Personality: Tyra Hayes Beaman

Spotlight on Fulbright and Rangel fellowships recipient

7/22/2016, 12:54 p.m.
Long before Tyra Zuri Hayes Beaman­­ graduated with honors from Spelman College in May 2016, she was working toward becoming ...

“So many black students I speak with about the Fulbright or Rangel fellowships say they would not have known about the programs had I not mentioned it,” she says.

“We historically have not been invited into the circles that will share, promote and support young people seeking these prestigious scholarships. Thus, we need to ensure that we insert ourselves when necessary and then start our own. Awareness is key.”

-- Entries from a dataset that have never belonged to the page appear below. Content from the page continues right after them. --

Simulation summary

LaGaN (space group Cmcm, #63) | HSE06 | calculated band gap 0.0 eV
α-BiB3O6 (space group C2) | r2SCAN | calculated band gap 4.4 eV [experimental value: band gap 4.55 eV (single crystal)]
Cu2MnTiS4 (space group I-42m) | HSE06 | calculated band gap 1.9 eV
Li6Sr3Pb5 (space group Immm) | r2SCAN | calculated band gap 0.0 eV
MoFeSi (space group Pnma) | HSE06 | calculated band gap 0.0 eV
BaTi(AsO4)2 (space group P-3) | HSE06 | calculated band gap 4.6 eV
Rb2Zn(CO3)2 (space group C2/m, #12) | HSE06 | calculated band gap 4.8 eV
Tb2TeS2 (space group Immm) | HSE06 (remark: 4f levels left out) | calculated band gap 2.5 eV
BaEuI4 (space group C2/c, #15) | HSE06 | calculated band gap 3.7 eV
Au9Ga2Bi (space group P6/mmm, #191) | r2SCAN | calculated band gap 0.0 eV
Sr2P2S6·10H2O (space group P-1) | HSE06 | calculated band gap 4.5 eV
LaThN2I (space group P2_1/m, #11) | r2SCAN+rVV10 | calculated band gap 2.4 eV
TiPd9Sn2 (space group P4/mmm, #123) | r2SCAN | calculated band gap 0.0 eV
KCoFe2Cl8 (space group P1, #1) | HSE06 | calculated band gap 1.3 eV
ZnNiMnO4 (space group P4_122, #91) | HSE06 | calculated band gap 2.5 eV
Ba5Ga2As6 (space group Pbam, #55) | HSE06 | calculated band gap 0.3 eV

Meet this week’s scholarly Personality, Tyra Zuri Hayes Beaman:

Date and place of birth: Nov. 3 in Henrico County

Current residence: Washington, D.C.

Family: Parents, Liz Hayes Mackey and Brad Mackey; and grandparents, Frances Hayes and Joseph Hayes.

Alma maters: Bachelor of arts in international studies from Spelman College.

When I learned I was selected for the Fulbright Fellowship: I learned I was a Fulbright Fellow while driving home from my Senior Soirée during my last week of undergrad.

First reaction: I screamed in disbelief! Senior week was filled with so many blessings, love and positivity, and it was overwhelming to receive such an amazing honor.

Number of finalists selected from Spelman: Spelman had four finalists and each finalist became a Fulbright Scholarship recipient.

When I learned I was selected for the Rangel Fellowship: It was spring break during my senior year, and I had returned to my compound after exploring and learning about the plight of Haitian slaves during the 16th, 17th and 18th centuries at a former slave plantation along the coast of Haiti.

First reaction: I could not stop crying! After competing as a Rhodes Scholar finalist, I was a bit broken down after not receiving the Rhodes. However, receiving the Rangel Fellowship on that particular day, in that particular space, felt almost divine. Haiti was the first country I had ever visited outside of the United States during my freshman year at Spelman and one of my first personal interactions with a U.S. ambassador. My first experience in Haiti is truly the reason why I want to become a U.S. foreign service officer. In the words of Pamela White, “Haiti is too rich to be poor.”

Number of Rangel finalists selected from Spelman: This year, my Spelman sister Sadé’ Tuckett and I both received the fellowship.

Reaction of family: Curiosity and excitement! My Mom and Dad understood what receiving both of the fellowships would mean. However, a lot of my family and close friends were not sure what this meant for my future, my safety and security and my long-term plans and dreams. I do not have anyone else in my family who has worked abroad or for the U.S. State Department, so they have a bit of fear and anxiety. However, I explained to them that going abroad for the U.S. government is one of the safest ways of traveling, as well as the best way to serve my country and the world.

What is involved in the Fulbright Fellowship Teaching Assistant program: As a Fulbright English Teaching Assistant, I will be supporting an instructor teaching grammar and culture and sharing my experiences with students who seek to soon travel to the United States from the Dominican Republic for school.